#### Work instruction:
In the listing below, start your output at the line with "4.141 m_0 | - |" and end it after the line with "2.665 Å | - |", copying every line exactly.

#### Data to use:
>>>
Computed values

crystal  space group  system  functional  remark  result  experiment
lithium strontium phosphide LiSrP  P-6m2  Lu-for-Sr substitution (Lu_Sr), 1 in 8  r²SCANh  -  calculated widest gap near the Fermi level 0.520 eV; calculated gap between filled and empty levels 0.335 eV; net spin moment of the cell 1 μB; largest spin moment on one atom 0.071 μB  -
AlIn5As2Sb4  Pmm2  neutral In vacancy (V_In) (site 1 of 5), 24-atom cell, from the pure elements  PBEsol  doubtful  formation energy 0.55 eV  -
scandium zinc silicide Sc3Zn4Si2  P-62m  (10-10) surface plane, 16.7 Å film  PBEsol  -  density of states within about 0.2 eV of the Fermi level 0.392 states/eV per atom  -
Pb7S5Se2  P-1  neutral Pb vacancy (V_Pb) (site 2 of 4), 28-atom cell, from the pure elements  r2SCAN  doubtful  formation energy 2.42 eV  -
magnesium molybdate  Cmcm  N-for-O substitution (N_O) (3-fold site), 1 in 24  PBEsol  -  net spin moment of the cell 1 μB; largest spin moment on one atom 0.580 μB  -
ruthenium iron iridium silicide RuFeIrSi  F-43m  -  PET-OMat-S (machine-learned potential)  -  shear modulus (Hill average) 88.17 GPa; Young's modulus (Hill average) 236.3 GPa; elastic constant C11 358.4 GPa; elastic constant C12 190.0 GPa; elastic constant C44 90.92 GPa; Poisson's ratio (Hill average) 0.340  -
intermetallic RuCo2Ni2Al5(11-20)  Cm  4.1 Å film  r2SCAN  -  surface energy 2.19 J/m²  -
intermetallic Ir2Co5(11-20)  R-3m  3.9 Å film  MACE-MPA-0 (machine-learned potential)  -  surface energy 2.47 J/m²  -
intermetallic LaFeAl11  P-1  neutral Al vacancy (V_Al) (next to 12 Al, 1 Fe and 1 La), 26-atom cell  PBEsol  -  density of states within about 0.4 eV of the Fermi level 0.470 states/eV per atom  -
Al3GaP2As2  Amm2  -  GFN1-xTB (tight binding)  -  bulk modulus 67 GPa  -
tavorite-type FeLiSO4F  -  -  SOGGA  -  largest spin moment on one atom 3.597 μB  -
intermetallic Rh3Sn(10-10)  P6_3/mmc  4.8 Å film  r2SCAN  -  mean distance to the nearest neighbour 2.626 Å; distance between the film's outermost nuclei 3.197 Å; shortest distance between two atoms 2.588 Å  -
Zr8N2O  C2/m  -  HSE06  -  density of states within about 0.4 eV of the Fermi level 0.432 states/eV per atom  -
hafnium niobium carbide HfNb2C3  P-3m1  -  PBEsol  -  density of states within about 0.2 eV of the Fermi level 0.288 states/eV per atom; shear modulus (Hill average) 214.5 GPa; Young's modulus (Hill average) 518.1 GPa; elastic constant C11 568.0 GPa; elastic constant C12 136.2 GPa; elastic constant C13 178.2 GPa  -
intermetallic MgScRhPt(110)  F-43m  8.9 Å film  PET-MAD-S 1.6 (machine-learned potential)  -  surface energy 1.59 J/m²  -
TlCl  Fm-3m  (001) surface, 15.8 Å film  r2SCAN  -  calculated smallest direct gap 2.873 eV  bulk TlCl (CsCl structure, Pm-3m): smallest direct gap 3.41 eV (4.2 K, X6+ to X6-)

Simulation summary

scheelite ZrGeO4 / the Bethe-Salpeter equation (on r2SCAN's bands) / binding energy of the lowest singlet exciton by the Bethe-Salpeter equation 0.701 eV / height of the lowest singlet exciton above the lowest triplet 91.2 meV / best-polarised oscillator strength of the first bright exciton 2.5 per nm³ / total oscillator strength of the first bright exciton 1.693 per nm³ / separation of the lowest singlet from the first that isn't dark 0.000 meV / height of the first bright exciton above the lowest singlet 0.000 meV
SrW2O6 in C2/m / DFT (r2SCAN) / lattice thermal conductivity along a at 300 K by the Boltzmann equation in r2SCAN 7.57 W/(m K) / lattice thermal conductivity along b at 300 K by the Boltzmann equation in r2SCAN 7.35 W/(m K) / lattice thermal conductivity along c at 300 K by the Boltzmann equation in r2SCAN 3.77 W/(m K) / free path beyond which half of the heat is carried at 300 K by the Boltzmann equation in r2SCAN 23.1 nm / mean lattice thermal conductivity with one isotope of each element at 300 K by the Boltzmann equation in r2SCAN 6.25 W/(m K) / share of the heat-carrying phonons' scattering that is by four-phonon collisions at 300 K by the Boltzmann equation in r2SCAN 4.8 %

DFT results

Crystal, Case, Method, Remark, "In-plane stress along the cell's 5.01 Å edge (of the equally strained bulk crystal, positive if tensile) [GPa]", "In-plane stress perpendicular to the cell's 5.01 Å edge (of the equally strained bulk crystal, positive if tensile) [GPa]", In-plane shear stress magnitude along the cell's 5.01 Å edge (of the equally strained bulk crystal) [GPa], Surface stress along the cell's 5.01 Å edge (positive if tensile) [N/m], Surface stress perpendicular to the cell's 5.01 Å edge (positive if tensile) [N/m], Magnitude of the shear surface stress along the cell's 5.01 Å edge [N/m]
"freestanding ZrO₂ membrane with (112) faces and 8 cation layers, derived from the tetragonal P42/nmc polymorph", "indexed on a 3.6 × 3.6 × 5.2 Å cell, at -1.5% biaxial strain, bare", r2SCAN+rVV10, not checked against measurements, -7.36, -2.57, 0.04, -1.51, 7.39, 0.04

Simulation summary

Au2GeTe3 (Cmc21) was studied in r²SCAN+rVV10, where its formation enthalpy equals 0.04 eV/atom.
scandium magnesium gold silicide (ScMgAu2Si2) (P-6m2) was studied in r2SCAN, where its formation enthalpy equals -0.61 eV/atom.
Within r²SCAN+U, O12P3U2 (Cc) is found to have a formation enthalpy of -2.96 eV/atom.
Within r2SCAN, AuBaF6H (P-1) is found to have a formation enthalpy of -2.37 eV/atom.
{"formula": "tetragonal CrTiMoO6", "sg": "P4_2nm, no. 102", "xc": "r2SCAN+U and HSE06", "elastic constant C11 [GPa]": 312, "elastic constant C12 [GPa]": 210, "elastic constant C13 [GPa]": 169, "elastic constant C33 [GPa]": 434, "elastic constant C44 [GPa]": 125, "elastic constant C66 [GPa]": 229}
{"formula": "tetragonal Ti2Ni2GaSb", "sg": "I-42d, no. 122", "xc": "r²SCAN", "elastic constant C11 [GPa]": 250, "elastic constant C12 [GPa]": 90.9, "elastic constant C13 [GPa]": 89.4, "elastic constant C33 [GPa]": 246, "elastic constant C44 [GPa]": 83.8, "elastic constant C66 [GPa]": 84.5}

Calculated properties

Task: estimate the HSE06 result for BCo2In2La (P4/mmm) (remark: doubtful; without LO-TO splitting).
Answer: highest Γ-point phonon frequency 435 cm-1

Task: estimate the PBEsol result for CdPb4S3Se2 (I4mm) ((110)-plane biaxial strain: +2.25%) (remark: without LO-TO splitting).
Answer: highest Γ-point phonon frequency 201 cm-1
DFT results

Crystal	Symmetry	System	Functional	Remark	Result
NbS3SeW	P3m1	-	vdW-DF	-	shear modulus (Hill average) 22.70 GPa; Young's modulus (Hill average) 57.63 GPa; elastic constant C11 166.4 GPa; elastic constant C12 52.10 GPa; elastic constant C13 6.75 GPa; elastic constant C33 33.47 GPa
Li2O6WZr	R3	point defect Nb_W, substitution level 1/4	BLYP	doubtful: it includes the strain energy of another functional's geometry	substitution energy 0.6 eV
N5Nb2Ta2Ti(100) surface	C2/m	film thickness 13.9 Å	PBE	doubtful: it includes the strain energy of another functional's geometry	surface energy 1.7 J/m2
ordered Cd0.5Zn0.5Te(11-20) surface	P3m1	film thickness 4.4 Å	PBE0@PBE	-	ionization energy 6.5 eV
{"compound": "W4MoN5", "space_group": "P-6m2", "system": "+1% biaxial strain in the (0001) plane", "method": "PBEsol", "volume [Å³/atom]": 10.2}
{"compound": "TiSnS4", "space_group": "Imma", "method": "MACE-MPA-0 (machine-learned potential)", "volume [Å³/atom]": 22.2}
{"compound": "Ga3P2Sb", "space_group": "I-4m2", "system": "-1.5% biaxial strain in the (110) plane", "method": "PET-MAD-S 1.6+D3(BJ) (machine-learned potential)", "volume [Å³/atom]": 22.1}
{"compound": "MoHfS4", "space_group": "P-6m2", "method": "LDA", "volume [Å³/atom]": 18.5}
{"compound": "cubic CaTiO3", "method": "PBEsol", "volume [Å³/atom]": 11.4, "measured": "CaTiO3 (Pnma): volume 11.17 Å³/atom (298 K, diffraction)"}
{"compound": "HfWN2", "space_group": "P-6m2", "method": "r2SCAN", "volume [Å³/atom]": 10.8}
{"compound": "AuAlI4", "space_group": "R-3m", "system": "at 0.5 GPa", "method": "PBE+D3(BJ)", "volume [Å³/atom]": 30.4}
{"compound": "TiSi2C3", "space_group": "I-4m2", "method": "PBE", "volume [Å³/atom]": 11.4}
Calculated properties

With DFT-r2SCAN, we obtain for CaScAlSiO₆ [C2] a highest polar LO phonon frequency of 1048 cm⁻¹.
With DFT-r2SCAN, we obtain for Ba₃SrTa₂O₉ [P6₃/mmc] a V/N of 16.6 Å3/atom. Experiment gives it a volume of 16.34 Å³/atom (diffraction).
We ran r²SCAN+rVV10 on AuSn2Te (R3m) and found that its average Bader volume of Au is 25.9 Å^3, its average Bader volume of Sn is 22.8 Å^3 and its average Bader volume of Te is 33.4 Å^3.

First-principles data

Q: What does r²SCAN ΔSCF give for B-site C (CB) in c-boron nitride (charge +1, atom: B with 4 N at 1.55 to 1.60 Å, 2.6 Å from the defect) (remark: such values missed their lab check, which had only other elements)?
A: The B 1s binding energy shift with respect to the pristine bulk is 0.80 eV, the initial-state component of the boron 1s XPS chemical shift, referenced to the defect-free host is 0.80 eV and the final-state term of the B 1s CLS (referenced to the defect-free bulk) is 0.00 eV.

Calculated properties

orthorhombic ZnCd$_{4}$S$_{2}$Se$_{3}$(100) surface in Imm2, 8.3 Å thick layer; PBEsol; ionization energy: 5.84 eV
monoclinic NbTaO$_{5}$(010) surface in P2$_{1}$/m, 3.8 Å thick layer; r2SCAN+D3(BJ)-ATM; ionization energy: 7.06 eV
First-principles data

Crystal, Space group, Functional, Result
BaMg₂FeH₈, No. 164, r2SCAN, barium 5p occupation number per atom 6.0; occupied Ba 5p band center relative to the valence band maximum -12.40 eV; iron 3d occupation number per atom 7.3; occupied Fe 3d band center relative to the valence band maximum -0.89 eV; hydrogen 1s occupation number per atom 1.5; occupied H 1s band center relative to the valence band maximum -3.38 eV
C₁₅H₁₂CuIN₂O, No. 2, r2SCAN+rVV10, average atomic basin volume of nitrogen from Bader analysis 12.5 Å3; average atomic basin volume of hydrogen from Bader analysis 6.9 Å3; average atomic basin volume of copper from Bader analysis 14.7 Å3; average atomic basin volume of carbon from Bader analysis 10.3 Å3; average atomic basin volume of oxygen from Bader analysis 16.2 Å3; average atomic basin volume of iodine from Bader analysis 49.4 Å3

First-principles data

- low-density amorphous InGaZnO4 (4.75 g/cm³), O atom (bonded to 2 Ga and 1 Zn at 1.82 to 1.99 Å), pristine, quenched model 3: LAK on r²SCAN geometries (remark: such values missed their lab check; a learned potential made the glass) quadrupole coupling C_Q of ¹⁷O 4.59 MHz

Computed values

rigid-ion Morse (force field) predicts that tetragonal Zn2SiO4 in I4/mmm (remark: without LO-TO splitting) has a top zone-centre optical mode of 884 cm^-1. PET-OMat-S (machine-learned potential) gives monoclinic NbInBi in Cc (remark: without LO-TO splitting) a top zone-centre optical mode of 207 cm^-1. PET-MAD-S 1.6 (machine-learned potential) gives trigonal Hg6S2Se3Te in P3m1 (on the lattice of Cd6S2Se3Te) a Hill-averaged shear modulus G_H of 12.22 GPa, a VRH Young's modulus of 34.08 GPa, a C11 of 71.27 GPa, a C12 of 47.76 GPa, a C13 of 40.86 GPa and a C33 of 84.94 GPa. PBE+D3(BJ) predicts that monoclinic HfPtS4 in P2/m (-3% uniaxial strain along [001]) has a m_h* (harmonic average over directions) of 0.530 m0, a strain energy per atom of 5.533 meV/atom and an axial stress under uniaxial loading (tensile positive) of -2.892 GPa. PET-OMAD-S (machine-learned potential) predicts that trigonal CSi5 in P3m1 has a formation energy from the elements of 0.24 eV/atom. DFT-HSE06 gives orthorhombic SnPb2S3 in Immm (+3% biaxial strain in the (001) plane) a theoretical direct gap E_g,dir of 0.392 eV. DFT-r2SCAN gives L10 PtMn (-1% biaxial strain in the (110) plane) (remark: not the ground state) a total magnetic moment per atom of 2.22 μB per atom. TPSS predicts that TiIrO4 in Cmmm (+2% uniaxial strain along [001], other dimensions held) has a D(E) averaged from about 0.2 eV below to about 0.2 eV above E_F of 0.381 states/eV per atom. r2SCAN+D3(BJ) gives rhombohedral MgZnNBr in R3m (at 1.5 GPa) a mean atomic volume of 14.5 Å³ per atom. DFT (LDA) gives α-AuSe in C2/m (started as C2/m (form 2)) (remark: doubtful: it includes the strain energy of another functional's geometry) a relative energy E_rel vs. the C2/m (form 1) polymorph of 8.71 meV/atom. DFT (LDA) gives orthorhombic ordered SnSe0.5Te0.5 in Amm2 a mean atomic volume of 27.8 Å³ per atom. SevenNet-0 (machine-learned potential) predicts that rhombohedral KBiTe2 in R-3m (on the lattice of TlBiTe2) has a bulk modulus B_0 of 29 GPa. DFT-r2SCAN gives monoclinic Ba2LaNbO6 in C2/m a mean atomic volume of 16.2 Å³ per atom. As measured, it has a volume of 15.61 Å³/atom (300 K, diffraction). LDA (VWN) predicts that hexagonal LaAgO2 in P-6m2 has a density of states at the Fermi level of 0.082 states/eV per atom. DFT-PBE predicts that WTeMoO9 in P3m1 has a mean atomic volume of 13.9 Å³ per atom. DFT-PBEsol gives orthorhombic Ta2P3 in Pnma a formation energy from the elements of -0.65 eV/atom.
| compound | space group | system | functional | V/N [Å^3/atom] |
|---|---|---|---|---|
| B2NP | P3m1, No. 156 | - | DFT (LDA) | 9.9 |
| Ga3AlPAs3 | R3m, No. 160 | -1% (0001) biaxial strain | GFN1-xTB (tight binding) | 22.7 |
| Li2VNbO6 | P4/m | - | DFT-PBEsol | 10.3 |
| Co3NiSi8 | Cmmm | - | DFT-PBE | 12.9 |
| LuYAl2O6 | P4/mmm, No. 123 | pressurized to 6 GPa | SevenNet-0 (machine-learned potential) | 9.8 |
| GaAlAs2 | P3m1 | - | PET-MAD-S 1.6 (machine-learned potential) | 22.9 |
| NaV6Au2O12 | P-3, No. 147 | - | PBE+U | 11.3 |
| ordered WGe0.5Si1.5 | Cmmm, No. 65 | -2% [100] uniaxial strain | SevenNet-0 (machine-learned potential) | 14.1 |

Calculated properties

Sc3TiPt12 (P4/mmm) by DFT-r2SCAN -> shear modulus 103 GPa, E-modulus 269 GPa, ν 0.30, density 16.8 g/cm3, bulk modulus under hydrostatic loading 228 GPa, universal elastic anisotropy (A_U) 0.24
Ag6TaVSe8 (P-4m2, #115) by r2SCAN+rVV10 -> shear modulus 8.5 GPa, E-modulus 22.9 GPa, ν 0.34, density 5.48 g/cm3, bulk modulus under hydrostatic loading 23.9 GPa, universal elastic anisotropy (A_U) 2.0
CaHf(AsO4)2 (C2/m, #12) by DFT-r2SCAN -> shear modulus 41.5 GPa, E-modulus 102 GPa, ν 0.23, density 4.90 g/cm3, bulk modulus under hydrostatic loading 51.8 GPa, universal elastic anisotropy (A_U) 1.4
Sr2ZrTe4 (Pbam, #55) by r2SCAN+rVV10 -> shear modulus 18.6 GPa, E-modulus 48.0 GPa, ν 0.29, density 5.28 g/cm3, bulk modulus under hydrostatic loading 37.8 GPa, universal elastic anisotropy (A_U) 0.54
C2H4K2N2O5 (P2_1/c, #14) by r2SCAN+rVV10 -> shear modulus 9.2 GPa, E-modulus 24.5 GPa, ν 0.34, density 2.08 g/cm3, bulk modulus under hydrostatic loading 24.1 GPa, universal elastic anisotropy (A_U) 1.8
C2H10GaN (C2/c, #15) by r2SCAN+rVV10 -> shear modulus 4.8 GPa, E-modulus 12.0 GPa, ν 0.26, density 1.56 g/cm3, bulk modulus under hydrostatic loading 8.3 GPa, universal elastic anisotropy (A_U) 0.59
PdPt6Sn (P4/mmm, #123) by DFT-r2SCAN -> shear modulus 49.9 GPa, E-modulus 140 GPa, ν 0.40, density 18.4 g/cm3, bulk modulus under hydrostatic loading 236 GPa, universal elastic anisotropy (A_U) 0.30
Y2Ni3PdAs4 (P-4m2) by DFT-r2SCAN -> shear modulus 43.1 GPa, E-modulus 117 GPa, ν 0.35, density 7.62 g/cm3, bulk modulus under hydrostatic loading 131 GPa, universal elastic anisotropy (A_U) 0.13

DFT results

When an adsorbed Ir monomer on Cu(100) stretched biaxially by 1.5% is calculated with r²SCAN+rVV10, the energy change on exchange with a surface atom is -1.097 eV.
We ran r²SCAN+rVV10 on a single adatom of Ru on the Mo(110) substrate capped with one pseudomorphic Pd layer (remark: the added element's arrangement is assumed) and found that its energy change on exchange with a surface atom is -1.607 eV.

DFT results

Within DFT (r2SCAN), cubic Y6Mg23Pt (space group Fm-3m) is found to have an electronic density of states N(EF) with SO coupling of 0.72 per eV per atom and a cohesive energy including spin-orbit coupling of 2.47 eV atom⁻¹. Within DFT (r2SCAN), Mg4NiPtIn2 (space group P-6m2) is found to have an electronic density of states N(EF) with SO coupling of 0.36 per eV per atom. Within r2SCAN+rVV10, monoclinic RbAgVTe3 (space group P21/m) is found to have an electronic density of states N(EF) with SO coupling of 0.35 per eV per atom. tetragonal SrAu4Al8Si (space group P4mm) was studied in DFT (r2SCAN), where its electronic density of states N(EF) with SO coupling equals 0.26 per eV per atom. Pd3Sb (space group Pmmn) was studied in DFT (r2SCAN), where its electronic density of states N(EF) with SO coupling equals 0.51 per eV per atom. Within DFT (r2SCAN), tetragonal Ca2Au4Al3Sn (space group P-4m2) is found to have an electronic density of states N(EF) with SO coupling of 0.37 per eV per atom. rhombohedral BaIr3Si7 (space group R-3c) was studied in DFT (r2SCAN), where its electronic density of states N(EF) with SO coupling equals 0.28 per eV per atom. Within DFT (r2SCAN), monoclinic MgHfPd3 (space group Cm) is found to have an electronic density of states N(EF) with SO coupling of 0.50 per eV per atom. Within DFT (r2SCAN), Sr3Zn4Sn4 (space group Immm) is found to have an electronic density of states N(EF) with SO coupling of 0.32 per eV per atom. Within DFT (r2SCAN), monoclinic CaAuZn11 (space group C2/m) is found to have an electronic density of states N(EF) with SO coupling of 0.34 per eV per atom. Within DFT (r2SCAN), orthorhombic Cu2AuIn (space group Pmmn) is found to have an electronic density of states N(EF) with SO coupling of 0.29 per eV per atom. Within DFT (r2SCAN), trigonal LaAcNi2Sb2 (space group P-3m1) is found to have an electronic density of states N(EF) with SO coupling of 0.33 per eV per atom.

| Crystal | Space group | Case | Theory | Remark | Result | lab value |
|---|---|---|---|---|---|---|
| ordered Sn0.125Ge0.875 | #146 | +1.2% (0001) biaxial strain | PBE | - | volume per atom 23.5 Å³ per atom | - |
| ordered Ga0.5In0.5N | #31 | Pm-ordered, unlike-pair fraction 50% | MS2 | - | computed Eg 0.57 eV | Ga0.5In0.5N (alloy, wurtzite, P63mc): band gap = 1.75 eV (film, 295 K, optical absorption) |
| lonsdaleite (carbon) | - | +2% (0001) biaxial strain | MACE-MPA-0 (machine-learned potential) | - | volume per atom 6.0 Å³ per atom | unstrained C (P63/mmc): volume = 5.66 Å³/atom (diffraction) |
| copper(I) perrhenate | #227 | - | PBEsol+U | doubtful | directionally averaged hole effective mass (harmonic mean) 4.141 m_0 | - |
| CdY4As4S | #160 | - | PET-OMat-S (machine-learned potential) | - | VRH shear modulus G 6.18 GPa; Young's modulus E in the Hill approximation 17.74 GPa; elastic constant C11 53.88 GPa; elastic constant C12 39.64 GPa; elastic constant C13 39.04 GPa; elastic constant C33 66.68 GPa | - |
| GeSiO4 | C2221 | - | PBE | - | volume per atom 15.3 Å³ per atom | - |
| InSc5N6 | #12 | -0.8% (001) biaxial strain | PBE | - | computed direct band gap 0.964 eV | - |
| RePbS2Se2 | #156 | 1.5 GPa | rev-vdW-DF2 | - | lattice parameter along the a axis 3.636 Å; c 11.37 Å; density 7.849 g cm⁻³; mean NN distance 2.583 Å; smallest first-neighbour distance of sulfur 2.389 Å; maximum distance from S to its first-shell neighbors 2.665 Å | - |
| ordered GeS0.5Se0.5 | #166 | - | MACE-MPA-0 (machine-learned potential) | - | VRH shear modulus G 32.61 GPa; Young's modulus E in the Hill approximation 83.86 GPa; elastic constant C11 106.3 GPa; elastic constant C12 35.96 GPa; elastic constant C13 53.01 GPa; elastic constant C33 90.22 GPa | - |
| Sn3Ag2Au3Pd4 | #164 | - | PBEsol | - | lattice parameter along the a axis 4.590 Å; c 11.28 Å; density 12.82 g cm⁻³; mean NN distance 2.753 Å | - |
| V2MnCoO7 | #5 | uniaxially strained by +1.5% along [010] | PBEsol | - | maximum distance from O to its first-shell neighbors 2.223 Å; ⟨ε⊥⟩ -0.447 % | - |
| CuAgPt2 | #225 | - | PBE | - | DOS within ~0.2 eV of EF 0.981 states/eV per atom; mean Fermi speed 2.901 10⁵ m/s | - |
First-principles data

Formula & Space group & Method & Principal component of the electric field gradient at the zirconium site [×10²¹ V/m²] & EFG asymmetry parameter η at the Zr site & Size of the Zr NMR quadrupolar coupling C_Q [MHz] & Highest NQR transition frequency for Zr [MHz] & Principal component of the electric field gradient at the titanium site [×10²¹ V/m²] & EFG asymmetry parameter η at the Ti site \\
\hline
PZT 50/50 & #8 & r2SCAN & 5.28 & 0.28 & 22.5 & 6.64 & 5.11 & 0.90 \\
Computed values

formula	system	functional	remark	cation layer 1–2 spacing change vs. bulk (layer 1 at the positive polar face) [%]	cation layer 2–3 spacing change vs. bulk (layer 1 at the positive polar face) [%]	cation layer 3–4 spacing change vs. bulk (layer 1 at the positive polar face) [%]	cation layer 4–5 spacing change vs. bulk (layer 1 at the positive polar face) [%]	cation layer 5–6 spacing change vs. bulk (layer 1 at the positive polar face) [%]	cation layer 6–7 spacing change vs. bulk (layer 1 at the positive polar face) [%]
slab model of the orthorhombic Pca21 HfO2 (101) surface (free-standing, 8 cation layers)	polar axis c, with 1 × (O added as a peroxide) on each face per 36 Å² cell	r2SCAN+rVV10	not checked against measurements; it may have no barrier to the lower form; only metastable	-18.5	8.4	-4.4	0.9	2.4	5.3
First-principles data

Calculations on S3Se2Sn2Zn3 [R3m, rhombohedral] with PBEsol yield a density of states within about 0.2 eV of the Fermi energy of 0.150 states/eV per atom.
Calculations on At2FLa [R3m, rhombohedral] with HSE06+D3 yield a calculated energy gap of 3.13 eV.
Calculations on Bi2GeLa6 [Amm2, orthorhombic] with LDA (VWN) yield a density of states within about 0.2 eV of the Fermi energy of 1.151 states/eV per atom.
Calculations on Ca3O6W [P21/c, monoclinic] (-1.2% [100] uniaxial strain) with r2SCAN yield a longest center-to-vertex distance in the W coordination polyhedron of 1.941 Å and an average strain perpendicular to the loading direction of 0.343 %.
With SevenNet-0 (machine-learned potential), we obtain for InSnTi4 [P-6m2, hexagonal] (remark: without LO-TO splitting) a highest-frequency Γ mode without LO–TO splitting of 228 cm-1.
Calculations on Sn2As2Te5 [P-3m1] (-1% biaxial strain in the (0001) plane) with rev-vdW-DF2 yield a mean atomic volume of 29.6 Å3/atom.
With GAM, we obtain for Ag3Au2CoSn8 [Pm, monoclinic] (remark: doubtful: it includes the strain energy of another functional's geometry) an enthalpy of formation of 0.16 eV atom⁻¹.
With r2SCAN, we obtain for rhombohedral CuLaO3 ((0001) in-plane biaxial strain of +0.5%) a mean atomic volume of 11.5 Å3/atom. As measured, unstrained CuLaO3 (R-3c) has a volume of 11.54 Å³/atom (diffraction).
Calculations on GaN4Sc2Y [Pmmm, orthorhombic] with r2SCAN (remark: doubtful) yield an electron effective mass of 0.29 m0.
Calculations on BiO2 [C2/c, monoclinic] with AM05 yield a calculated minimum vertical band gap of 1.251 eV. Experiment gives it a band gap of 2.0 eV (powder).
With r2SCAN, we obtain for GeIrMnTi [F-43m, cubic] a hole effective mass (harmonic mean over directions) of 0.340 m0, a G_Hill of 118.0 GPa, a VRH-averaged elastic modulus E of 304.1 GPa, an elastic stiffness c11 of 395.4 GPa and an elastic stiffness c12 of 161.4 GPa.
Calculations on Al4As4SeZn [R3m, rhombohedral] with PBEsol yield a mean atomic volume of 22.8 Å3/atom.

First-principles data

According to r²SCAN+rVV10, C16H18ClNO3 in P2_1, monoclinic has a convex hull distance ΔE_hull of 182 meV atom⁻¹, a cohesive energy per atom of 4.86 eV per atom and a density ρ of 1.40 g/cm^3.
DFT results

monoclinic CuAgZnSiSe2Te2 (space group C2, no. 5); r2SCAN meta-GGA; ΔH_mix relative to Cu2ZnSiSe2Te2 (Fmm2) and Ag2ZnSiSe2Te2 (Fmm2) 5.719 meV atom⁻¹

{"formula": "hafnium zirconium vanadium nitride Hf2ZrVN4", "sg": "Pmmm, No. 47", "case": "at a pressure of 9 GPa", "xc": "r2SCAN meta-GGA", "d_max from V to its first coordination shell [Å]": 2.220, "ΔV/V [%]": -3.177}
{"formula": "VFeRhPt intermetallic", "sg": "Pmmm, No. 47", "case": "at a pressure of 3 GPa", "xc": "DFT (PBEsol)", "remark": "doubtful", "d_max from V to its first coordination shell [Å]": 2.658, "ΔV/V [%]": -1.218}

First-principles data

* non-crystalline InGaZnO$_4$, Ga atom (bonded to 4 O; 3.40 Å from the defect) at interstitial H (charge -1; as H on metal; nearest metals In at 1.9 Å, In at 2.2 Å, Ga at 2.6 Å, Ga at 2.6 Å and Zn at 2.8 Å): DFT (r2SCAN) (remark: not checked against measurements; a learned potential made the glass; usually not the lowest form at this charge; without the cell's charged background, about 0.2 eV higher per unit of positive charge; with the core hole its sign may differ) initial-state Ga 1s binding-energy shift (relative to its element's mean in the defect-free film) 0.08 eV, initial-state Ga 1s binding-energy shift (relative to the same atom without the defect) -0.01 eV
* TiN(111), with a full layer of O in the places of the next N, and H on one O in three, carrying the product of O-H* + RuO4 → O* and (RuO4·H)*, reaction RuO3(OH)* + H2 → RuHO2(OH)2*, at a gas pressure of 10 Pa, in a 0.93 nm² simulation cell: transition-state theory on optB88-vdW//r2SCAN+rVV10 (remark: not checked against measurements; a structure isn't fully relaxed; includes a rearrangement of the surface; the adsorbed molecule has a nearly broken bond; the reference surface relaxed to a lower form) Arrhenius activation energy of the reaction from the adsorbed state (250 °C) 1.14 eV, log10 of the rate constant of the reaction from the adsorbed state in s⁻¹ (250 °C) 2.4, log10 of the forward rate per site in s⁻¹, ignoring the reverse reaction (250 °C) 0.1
<<<
#### Answer space:
| copper(I) perrhenate | #227 | - | PBEsol+U | doubtful | directionally averaged hole effective mass (harmonic mean) 4.141 m_0 | - |
| CdY4As4S | #160 | - | PET-OMat-S (machine-learned potential) | - | VRH shear modulus G 6.18 GPa; Young's modulus E in the Hill approximation 17.74 GPa; elastic constant C11 53.88 GPa; elastic constant C12 39.64 GPa; elastic constant C13 39.04 GPa; elastic constant C33 66.68 GPa | - |
| GeSiO4 | C2221 | - | PBE | - | volume per atom 15.3 Å³ per atom | - |
| InSc5N6 | #12 | -0.8% (001) biaxial strain | PBE | - | computed direct band gap 0.964 eV | - |
| RePbS2Se2 | #156 | 1.5 GPa | rev-vdW-DF2 | - | lattice parameter along the a axis 3.636 Å; c 11.37 Å; density 7.849 g cm⁻³; mean NN distance 2.583 Å; smallest first-neighbour distance of sulfur 2.389 Å; maximum distance from S to its first-shell neighbors 2.665 Å | - |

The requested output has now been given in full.